PASSAGE FOR REVIEW:
-- Opening Marker --

I joke about being lazy even though I walk about 6 blocks to and from work every day, frequently take the stairs, and have been known to go on five-hour shopping excursions without so much as blinking an eye. The truth is, my physical fitness is only marginally connected to my mental or spiritual fitness. I only wish I had the kind of discipline fitness requires so I could apply it to the rest of my life. Disciplined people are never late, their homes are always clean and they are typically at the top of their game professionally. Granted, some of them are consumed by work and they tend to post excessively about their Zumba, Cross Fit or Boot Camp classes on Facebook, but they do know how to set a goal, commit to it, and get things done. It’s the quality I most admire about people like Kang and my favorite love guru, Matthew Hussey. It’s why I continue to check his blog for dating advice even if I can’t bring myself to follow through on some of it. His method of meeting men requires a resolute plan of action and it’s a lot easier to bitch about the failures of online dating than confront the reasons for my own lack of effort. Thankfully he’s coming to Philadelphia on February 16th, so even if I have another lonely Valentine’s Day, I will at least have something to keep me motivated on my quest.
Excuses, excuses. No matter how legitimate they may be, they are probably holding you back. If you are waiting until you lose more weight, have more time, feel less hopeless or afraid before seeking the love life you want, I implore you to reconsider. When I decided not to apply for tenure at my previous position one of my friends told me he wished he had an equally legitimate excuse to quit his job. I told him to stop waiting for the perfect time because it would most likely never come. My words must have inspired him because he sold his house, quit his job and moved in with his girlfriend who lived clear across the country. He is now an engaged graduate student studying green energy solutions and I don’t think he’s ever been happier. I truly believe when you are on the right path and you act with determination, no matter how unlikely your objective, your faith will provide you with solutions.
No more excuses, people. The time is now.

-- Closing Marker --

TASK GOAL:
According to the passage on excuses and discipline, in which city will Matthew Hussey appear on February 16th?

INFORMATION:

-- Opening Marker --

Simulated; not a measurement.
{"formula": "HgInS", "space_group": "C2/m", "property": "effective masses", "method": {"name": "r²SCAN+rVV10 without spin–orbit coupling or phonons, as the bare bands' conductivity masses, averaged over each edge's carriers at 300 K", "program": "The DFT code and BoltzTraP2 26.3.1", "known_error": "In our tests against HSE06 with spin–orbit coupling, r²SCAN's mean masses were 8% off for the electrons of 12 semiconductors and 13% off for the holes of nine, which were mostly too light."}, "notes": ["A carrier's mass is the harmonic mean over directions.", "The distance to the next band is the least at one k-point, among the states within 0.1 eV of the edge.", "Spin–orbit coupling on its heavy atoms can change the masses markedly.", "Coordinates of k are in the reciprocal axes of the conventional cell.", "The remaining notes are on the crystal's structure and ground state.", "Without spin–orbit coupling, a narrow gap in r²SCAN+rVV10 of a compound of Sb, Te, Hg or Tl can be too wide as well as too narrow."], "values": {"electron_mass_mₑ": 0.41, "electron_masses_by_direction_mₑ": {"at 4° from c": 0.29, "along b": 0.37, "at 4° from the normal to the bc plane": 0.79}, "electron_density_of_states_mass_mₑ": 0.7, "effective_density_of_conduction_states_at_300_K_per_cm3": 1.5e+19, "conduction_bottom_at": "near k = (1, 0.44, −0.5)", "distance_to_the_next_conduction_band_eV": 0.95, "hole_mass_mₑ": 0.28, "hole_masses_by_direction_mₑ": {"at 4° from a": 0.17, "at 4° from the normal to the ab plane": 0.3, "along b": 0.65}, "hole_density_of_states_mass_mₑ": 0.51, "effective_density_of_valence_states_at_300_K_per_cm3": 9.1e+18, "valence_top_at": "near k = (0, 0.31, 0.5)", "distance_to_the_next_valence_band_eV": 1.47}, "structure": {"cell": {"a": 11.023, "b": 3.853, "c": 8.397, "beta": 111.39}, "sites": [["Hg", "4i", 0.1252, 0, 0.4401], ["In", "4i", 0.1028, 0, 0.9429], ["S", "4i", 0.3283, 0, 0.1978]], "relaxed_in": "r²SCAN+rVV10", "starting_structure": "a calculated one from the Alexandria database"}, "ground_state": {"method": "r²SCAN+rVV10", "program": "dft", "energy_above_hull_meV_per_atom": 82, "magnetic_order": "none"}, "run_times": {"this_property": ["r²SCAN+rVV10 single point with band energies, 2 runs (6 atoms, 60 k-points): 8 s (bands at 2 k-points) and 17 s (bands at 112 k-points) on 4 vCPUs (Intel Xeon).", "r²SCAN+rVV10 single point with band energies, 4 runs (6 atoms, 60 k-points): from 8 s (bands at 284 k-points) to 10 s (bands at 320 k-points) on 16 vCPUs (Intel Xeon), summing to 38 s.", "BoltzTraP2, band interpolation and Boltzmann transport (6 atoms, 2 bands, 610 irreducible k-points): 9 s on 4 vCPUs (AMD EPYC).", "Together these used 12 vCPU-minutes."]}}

-- Closing Marker --
-- Opening Marker --

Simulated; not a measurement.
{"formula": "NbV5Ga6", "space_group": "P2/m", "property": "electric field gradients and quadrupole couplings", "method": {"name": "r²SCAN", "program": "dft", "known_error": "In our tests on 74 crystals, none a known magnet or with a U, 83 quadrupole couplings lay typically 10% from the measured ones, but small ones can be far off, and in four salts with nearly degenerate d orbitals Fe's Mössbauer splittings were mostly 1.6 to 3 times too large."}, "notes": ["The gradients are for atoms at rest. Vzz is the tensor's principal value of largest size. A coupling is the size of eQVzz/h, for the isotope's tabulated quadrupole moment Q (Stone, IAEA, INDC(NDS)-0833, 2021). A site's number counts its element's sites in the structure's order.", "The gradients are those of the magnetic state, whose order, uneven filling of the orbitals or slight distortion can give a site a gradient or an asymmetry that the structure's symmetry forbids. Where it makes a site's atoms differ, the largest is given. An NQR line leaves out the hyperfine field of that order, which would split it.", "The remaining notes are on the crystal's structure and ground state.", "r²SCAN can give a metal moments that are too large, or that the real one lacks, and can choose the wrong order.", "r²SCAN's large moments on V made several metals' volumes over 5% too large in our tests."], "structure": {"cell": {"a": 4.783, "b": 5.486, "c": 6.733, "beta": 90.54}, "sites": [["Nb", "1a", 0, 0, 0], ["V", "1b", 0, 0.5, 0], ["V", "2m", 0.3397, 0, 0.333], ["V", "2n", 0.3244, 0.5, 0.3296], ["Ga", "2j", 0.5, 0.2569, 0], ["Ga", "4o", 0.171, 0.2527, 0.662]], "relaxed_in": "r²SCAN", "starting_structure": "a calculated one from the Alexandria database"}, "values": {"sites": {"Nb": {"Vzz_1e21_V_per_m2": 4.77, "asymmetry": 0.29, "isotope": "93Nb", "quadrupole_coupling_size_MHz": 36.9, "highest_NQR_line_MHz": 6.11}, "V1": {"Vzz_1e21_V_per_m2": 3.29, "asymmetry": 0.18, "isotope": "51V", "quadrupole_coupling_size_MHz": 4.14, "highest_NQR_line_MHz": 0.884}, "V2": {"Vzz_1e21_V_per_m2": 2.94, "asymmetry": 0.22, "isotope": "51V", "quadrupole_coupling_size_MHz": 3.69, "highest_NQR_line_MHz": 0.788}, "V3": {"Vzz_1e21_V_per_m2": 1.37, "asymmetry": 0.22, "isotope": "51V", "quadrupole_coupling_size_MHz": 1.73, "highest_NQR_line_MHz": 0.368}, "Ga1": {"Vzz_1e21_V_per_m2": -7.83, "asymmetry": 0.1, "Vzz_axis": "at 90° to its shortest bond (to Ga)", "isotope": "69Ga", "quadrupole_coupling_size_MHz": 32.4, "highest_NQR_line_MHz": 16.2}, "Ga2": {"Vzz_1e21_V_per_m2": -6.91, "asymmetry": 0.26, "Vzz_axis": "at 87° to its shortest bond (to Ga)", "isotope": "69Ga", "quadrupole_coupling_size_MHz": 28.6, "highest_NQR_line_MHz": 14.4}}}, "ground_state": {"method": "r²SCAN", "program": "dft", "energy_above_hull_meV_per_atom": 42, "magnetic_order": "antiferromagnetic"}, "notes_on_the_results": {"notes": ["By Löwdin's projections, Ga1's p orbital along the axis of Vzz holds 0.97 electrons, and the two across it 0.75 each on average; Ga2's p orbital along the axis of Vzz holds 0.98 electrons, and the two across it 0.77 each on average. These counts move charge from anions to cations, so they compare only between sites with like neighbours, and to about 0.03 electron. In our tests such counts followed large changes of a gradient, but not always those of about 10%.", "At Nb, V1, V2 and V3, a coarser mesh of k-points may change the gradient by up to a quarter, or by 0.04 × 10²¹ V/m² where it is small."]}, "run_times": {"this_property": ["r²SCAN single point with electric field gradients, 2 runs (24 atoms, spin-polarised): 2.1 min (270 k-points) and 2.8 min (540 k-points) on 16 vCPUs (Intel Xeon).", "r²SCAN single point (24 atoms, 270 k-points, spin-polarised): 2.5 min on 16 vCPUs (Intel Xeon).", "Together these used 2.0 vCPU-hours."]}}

-- Closing Marker --
-- Opening Marker --

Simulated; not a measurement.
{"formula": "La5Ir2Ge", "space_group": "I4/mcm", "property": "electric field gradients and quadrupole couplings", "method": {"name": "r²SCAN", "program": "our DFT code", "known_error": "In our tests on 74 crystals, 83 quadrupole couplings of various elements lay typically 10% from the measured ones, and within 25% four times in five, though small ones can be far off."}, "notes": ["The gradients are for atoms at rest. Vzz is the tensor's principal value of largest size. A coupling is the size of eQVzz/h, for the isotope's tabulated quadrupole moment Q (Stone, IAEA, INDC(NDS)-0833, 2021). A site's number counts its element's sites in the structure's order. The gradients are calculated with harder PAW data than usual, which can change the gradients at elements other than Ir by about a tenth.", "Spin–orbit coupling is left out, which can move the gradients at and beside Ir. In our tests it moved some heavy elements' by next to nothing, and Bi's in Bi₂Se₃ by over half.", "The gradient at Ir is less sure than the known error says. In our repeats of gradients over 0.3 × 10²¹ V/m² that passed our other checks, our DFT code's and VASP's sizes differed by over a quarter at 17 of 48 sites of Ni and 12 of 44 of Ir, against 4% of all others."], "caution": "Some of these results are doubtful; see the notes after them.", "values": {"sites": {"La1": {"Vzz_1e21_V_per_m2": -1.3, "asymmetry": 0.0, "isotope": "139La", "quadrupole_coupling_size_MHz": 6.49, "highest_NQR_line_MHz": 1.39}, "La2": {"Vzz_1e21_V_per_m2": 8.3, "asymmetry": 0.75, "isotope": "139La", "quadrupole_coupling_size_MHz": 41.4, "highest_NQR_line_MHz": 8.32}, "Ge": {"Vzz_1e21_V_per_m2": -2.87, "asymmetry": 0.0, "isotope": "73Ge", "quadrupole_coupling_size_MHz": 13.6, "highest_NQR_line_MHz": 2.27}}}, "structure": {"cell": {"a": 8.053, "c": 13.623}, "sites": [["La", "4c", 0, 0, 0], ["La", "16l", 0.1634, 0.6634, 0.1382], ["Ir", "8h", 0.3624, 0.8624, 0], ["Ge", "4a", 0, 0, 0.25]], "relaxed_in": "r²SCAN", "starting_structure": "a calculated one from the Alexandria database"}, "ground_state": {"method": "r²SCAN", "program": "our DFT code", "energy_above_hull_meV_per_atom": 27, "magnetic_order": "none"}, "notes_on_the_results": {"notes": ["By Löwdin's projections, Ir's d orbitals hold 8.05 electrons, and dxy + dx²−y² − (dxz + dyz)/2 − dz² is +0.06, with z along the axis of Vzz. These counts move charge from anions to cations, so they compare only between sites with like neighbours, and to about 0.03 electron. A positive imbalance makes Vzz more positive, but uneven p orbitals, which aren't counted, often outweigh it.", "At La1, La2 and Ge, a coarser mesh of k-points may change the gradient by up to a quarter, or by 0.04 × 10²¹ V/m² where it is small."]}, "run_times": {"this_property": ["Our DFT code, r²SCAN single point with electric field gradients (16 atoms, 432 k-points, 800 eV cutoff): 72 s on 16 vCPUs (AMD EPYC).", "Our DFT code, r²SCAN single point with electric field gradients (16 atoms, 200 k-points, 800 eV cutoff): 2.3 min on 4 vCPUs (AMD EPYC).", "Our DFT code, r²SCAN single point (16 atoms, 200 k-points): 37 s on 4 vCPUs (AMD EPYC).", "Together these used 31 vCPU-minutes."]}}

-- Closing Marker --

WRITTEN REPLY:
Philadelphia